Today I give you two posts. Just a mishap – the former post got stuck and forgotten in draft mode. But that’s just good because of they kind of stick together.
Feels good to be back from the dead. Almost there, just some more breaths then I hope to be alive again.
Another brutal 24-hour migraine marathon done. And another 24 drowsy hours to recover. I can still hear the ghosts mourning in the depths of my head.
Yesterday was better until I got caught. Solar energy and thousands of people, mostly tourists I think. Yes, I’m in the crowded people mood again. Sort of. Still get tired all too quickly in crowds and easily slowly lose my concentration. I’m actually not surprised why I finally got my headache. I refused the warning and forced myself to be there.
But I started calmly behind the stage, watching the world from a more distant view. Wondering, What today?
It mostly became a lot of “hip shots”, again. Well actually “gut shots” – my neck strap isn’t that long. So it hangs in about gut height. And that’s good. They say shooting from your gut is good, trust your gut feeling. I guess I may not understand what they mean. What’s so good about that, I don’t understand…
I’m joking, hope you understood that 😉
One reason is that I have lost some of my former self-esteem. I’m back in that slightly uncomfortable mood again. In street photography, particularly at close range, it’s of utter importance to be consistent and keep on challenging yourself if you want to preserve and evolve your skills.
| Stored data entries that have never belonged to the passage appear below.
DFT results

Li2CrVO4 [C2/m], start: r²SCAN by DFT (r2SCAN) -> r²SCAN bandgap before the G₀W₀ correction 0.54 eV
ZnNiMnO4 [Imma], start: r²SCAN by DFT (r2SCAN) -> r²SCAN bandgap before the G₀W₀ correction 0.35 eV
calcite-type FeBO3 [R-3c], start: r²SCAN by DFT (r2SCAN) -> r²SCAN bandgap before the G₀W₀ correction 1.75 eV
CsFeO2 [I-42d], start: r²SCAN by DFT (r2SCAN) -> r²SCAN bandgap before the G₀W₀ correction 2.83 eV
Cs2KFeF6 double perovskite, start: r²SCAN by DFT (r2SCAN) -> r²SCAN bandgap before the G₀W₀ correction 2.85 eV
CrAsO4 [I4_1md], start: r²SCAN by DFT (r2SCAN) -> r²SCAN bandgap before the G₀W₀ correction 0.45 eV
NiRh2O4 [Imma], start: r²SCAN by DFT (r2SCAN) -> r²SCAN bandgap before the G₀W₀ correction 0.75 eV
rock-salt MnO [Fm-3m] by DFT (r2SCAN) -> r²SCAN bandgap before the G₀W₀ correction 1.64 eV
Ag–GaP(110) interface / PBE / electron barrier height: 1.67 eV / base-10 logarithm of the density of mid-gap states: 14.40 per eV and cm² / separation work: 1.24 J m-2 / Schottky pinning parameter S: 0.042; vs measured: Ag on GaP: Schottky barrier for electrons = 1.2 eV (300 K, n-type; average where reported values spread)
Ti electrode on GaP(110) with a spacer of AlP 3 planes thick / r2SCAN / electron barrier height: 1.61 eV
BaRuO3 on BO2-ended BaZrO3 at −2% strain, with Ca in its skin / LDA / electron barrier height: 1.74 eV
Pt electrode on GaP(110) with a spacer of AlP 2 planes thick / r2SCAN / electron barrier height: 1.48 eV
Ag electrode on GaP(110) with a spacer of ZnSe 3 planes thick / r2SCAN / electron barrier height: 1.49 eV
Ir on As on Si(110) / PBE / electron barrier height: 0.648 eV / base-10 logarithm of the density of mid-gap states: 14.40 per eV and cm² / separation work: 1.39 J m-2
Rh/3-layer ZnS/Si(110) heterostructure / PBE / electron barrier height: 0.943 eV / base-10 logarithm of the density of mid-gap states: 12.80 per eV and cm² / separation work: 1.04 J m-2
platinum contact on hydrogen-passivated GaP(110) / PBE / electron barrier height: 1.36 eV / separation work: 2.15 J m-2 / Schottky pinning parameter S: 0.57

{"compound": "rhombohedral RbK2ScBr6", "space_group": "R3", "method": "MACE-MPA-0 (machine-learned potential)", "remark": "without LO-TO splitting", "highest zone-center phonon frequency [cm-1]": 202}
{"compound": "AgYPd2", "space_group": "P4/mmm", "method": "DFT (PBEsol)", "remark": "without LO-TO splitting", "highest zone-center phonon frequency [cm-1]": 194}
{"compound": "trigonal Ti6P", "space_group": "P-31m", "method": "r2SCAN meta-GGA", "remark": "without LO-TO splitting", "highest zone-center phonon frequency [cm-1]": 471}
{"compound": "cubic TiOsCoGa", "space_group": "F-43m", "method": "DFT (PBEsol)", "remark": "without LO-TO splitting", "highest zone-center phonon frequency [cm-1]": 262}
{"compound": "Al3BN3P", "space_group": "P3m1", "system": "on the lattice of Ga3BN3P", "method": "PET-OMat-S (machine-learned potential)", "remark": "without LO-TO splitting", "highest zone-center phonon frequency [cm-1]": 831}
{"compound": "Hf4CoAg", "space_group": "P4/mmm", "method": "DFT (PBEsol)", "remark": "without LO-TO splitting", "highest zone-center phonon frequency [cm-1]": 178}
{"compound": "rhombohedral ordered HgS0.2Se0.2Te0.6", "space_group": "R3m", "system": "+2% strain along the [0001] axis, no transverse cell relaxation", "method": "Stillinger-Weber (force field)", "remark": "without LO-TO splitting", "highest zone-center phonon frequency [cm-1]": 314}
{"compound": "tetragonal ordered ZnSn0.5Ge0.5P2", "space_group": "I-4", "system": "+1.2% [100]/[001] shear strain", "method": "DFT (PBEsol)", "remark": "without LO-TO splitting", "highest zone-center phonon frequency [cm-1]": 367}
{"compound": "tetragonal Ta4AlW5", "space_group": "P4/mmm", "method": "PET-OMAD-S (machine-learned potential)", "remark": "without LO-TO splitting", "highest zone-center phonon frequency [cm-1]": 340}
{"compound": "CaSn2As", "space_group": "P4/mmm", "system": "on the lattice of CaSn2Sb", "method": "MACE-MPA-0 (machine-learned potential)", "remark": "without LO-TO splitting", "highest zone-center phonon frequency [cm-1]": 126}
{"compound": "ScY4N5", "space_group": "I4/m", "method": "DFT (PBEsol)", "remark": "without LO-TO splitting", "highest zone-center phonon frequency [cm-1]": 503}
{"compound": "AgGeBi", "space_group": "P3m1", "system": "on the lattice of AuGeBi", "method": "HSE06 hybrid DFT", "remark": "without LO-TO splitting", "highest zone-center phonon frequency [cm-1]": 129}
{"compound": "wurtzite CdTe", "space_group": "P63mc", "method": "HSE06 hybrid DFT", "remark": "without LO-TO splitting", "highest zone-center phonon frequency [cm-1]": 141, "observed": "CdTe (F-43m): highest zone-centre phonon 141 cm⁻¹ (Raman scattering)"}
{"compound": "B19 TiPt", "space_group": "Pmma", "system": "+2.25% [100]/[010] shear strain", "method": "BEEF-vdW", "remark": "without LO-TO splitting", "highest zone-center phonon frequency [cm-1]": 243}
{"compound": "Ag2GaBSSe3", "space_group": "P1", "system": "+2% biaxial strain in the (001) plane, other dimensions held", "method": "r2SCAN meta-GGA", "remark": "without LO-TO splitting", "highest zone-center phonon frequency [cm-1]": 574}
{"compound": "cubic SrLa2Se4", "space_group": "Fd-3m", "method": "r2SCAN meta-GGA", "remark": "without LO-TO splitting", "highest zone-center phonon frequency [cm-1]": 183}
DFT results

According to HSE06 with spin-orbit coupling, Ag<sub>2</sub>GeS<sub>3</sub> (Cmc2<sub>1</sub>, no. 36) (with r2SCAN cell and atomic positions) has a calculated electronic band gap of 1.6 eV. As measured, Ag2GeS3 (Cmc21) has a band gap of 2.04 eV (powder, UV-vis diffuse reflectance).

At the G0W0 from r2SCAN level, CsCl-type cesium auride (Pm-3m, no. 221) (with r2SCAN cell and atomic positions) shows a calculated electronic band gap of 2.4 eV. When it is measured, the optical gap is 2.6 eV (optical absorption).

According to LC-ωPBE, potassium mercury tin sulfide (K<sub>2</sub>Hg<sub>3</sub>Sn<sub>2</sub>S<sub>8</sub>) (Aea2, no. 41) (using the r2SCAN-rVV10 relaxed structure) has a calculated electronic band gap of 6.9 eV. Measurements on it find a band gap of 2.4 eV (α, orthorhombic).

At the r2SCANh level, In<sub>4</sub>Te<sub>3</sub> (tetraindium tritelluride) (Pnnm, no. 58) shows a calculated electronic band gap of 0.8 eV. Experiment gives it a band gap of 0.48 eV.

At the HSE level, yellow-phase cesium lead triiodide shows a calculated electronic band gap of 3.2 eV.

According to GGA-PBEsol, thenardite (sodium sulphate) (Fddd, no. 70) has a calculated electronic band gap of 5.1 eV.

According to GGA-PBEsol, kagome-staircase nickel orthovanadate has a calculated electronic band gap of 0.8 eV. As measured, it has a band gap of 2.29 eV (Kagome staircase, single crystal, 300 K, optical absorption).

At the LC-ωPBE level, B<sub>11</sub>Ba<sub>4</sub>FO<sub>20</sub> (Cmc2<sub>1</sub>, no. 36) (with r2SCAN cell and atomic positions) shows a calculated electronic band gap of 12.3 eV.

First-principles data

compound & symmetry & case & functional & largest lasting moment of a d shell in the paramagnet [μB] & largest instantaneous moment of a d shell [μB] & mass enhancement of the quasiparticles \\
\hline
BaRh$_2$GeAs & No. 107 & (001) in-plane biaxial strain of +3% & PBEsol+DMFT & 0.076 & 1.189 & 1.085 \\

{"formula": "HfZr2PtTe8", "sg": "P2/m, #10", "xc": "SCAN+rVV10", "computed band gap E_g [eV]": 0.0}
{"formula": "Ca2Pd3AgSn4", "sg": "P-4m2", "xc": "TM", "computed band gap E_g [eV]": 0.0}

GeSb2Te4 (R3m), interstitial Ge; HSE06; transition level above valence band (+2/+1): 0.40 eV; transition level below conduction band (+2/+1): 0.00 eV; transition level above valence band (+1/0): 0.40 eV; transition level below conduction band (+1/0): 0.00 eV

It’s actually not that bad, but not that good either. I have been a bit careless with my street photography achievements when it comes to the feeling of facing people in the streets.
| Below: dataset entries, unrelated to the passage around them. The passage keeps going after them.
First-principles data

[vdW-DF] Sr2Y2Ag2SeSTe4 in Amm2: calculated band gap E_g = 1.05 eV
[DFT (r2SCAN)] CoSi in C2/m: atomic volume = 11.5 Å3/atom
[DFT (PBEsol)] orthorhombic Cu3Ge: calculated band gap E_g = 0.00 eV
[DFT (r2SCAN)] Pt2Mo-type VNi2: ΔH_f = -0.23 eV per atom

Computed values

Calculations on the (10-10) BaBeGeO4 surface (P63) with r2SCAN yield a specific surface energy of 0.99 J/m2. With r2SCAN, we obtain for the (110) Cd3BeS4 surface (I-42m) a specific surface energy of 0.50 J/m2.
Compound & Symmetry & Theory & V/N [Å3/atom] \\
\hline
monoclinic AlSrO$_2$F & Cc & r2SCAN & 16 \\
rhombohedral Al$_4$LaSi$_3$ & R-3m & PBEsol & 20 \\
orthorhombic GaScTe$_2$Se & Pnma & r²SCAN+rVV10 & 31 \\
In4Bi3Sb & P4mm & r²SCAN+rVV10 & 30 \\
MoMn & Fd-3m & r2SCAN & 14 \\
monoclinic TiGaBiS$_5$ & P2$_1$/m & r²SCAN+rVV10 & 22 \\
triclinic Mo$_{19}$O$_{48}$ & P1 & r²SCAN+U & 18 \\
orthorhombic Au$_2$Mn$_2$Te & Cmcm & r²SCAN+rVV10 & 22 \\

DFT results

time-dependent r²SCAN run on N2 Os1 Tc3 in P6₃/mmc finished: main EELS peak energy (TDDFT) = 30.8 eV
time-dependent r²SCAN run on Rh2B in P42/mnm finished: main EELS peak energy (TDDFT) = 28.4 eV
time-dependent r²SCAN run on B4 Ir1 Os3 in P-6m2 finished: main EELS peak energy (TDDFT) = 29.1 eV
time-dependent r²SCAN run on B4 Ir1 W1 in P-6m2 finished: main EELS peak energy (TDDFT) = 26.4 eV
time-dependent r²SCAN run on LiBO₂ (lithium metaborate) in I-42d finished: main EELS peak energy (TDDFT) = 26.1 eV
time-dependent r²SCAN run on Al3 Li1 Si6 in Pmma finished: main EELS peak energy (TDDFT) = 15.9 eV
time-dependent r²SCAN run on Ir8 Li1 Nb1 in Cm finished: main EELS peak energy (TDDFT) = 30.5 eV
time-dependent r²SCAN run on Ir1 Re7 in P-6m2 finished: main EELS peak energy (TDDFT) = 29.0 eV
{"compound": "ordered Cd0.6Zn0.4Te", "space_group": "Cm", "method": "r2SCAN+D3(BJ)-ATM", "ΔE_f [eV per atom]": -0.53}
{"compound": "Nb2W3Mo4", "space_group": "P-3m1", "method": "mBEEF", "remark": "doubtful: it includes the strain energy of another functional's geometry", "ΔE_f [eV per atom]": -0.09}
{"compound": "Ag4AlGa3S8", "space_group": "C2", "method": "PET-OMAD-S (machine-learned potential)", "ΔE_f [eV per atom]": -0.58}
{"compound": "InSbSeTe2", "space_group": "R-3m", "method": "r2SCAN+D3(BJ)", "ΔE_f [eV per atom]": -0.32}
{"compound": "Hg2SnSiAs4", "space_group": "I-4", "method": "HSE06 hybrid DFT", "remark": "doubtful: it includes the strain energy of another functional's geometry", "ΔE_f [eV per atom]": -0.07}
{"compound": "TaNbAgS4", "space_group": "P3m1", "system": "atomically thin sheet, 1L", "method": "r2SCAN+D3(BJ)-ATM", "ΔE_f [eV per atom]": -1.08}
{"compound": "BaSb2AlGaO7", "space_group": "R3", "method": "HSE06 hybrid DFT", "ΔE_f [eV per atom]": -2.20}
{"compound": "Ge2Bi3SbTe8", "space_group": "Pm", "method": "optB88-vdW", "remark": "doubtful: it includes the strain energy of another functional's geometry", "ΔE_f [eV per atom]": -0.17}
{"compound": "Pd3PtSe8", "space_group": "R-3", "method": "LDA+SOC", "remark": "doubtful: it includes the strain energy of another functional's geometry", "ΔE_f [eV per atom]": -0.29}
{"compound": "Fe10CoPd", "space_group": "C2/m", "method": "r2SCAN+rVV10", "ΔE_f [eV per atom]": -0.05}
{"compound": "Al2Sn4O11", "space_group": "P-1", "method": "rev-vdW-DF2", "ΔE_f [eV per atom]": -2.06}
{"compound": "Ni3PtSi4Ge4", "space_group": "I4/mmm", "method": "r2SCAN meta-GGA", "ΔE_f [eV per atom]": -0.25}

At the same time, besides this little loss, I think that shooting from the hip, or from any angle in blindness, is a good skill to know. And I need to practice some more because I really suck at it. You never know when there will come a moment when it fits better. So this is a skill worth knowing how to handle.
Other nice things about hip shot shooting are that you definitely never hesitate and will catch many interesting candid snapshot moments.
But I better put this hip mode on the shelf for a while. At least not doing it so often as I have done lately. It’s not good for me.
Bad self-esteem is not a good reason to do hip photography. It can actually strengthen that uncomfortable feeling instead. If you never try to break free and challenge yourself you may get stuck in that stealthy hip mode. But I won’t say it’s wrong either. If you like it, I say go with it.
There are moments when one way is better than the other. In time you will find out when which suits best. But I would say mainly facing the world openly is the best way in the long term if you want to evolve both yourself and your photography.
The big problem, for me, is when I do too much stealth photography too often, I apparently become lazy in my mindset and approach. And I have done it too much, too often lately. First it was fun, then it felt nice and comfortable not bother being spotted, then I got zombified.
Today I woke up during this hip mode with a feeling of not being there. I didn’t feel any passion, more like an insensible shadow with a gadget that says click. It kind of erased the connection between me the camera and the world. I could as well put an action camera on me and just walk on, then pick some moments back home.
I usually never say “taking photos”, I prefer “making photos”. For me, it’s a big difference. I don’t take photos, I make photos. But this actually felt like taking photos, randomly collecting pictures in the streets.
I got some nice shots anyhow anyway. But I need more of the passion of being here and now as a photographer when I make my photos.
It’s for sure a nice way to hide your intentions, or when circumstances make it a better choice. But be aware, only in small doses. It’s definitely not a good way to evolve your photography skills, at least not the heart and soul of photography.
Learn how to use it, not abuse it.
I think a more proper and creative way of exploring your intentions is to learn to react more spontaneous, intuitive and faster. And learn how to aim and shoot without looking when you want to catch the scene from a different angle – without the need of sneaking. Or just use your body if you want to get low.
My Fuji X100T has a fixed LCD screen so I’m not spoiled with this tilting feature many cameras usually have.
Tomorrow… today. This is not an instant blog of the day. I’m too slow. Today I will hit the streets again and try to find myself a better suited mindset and approach. And try to not get any migraine.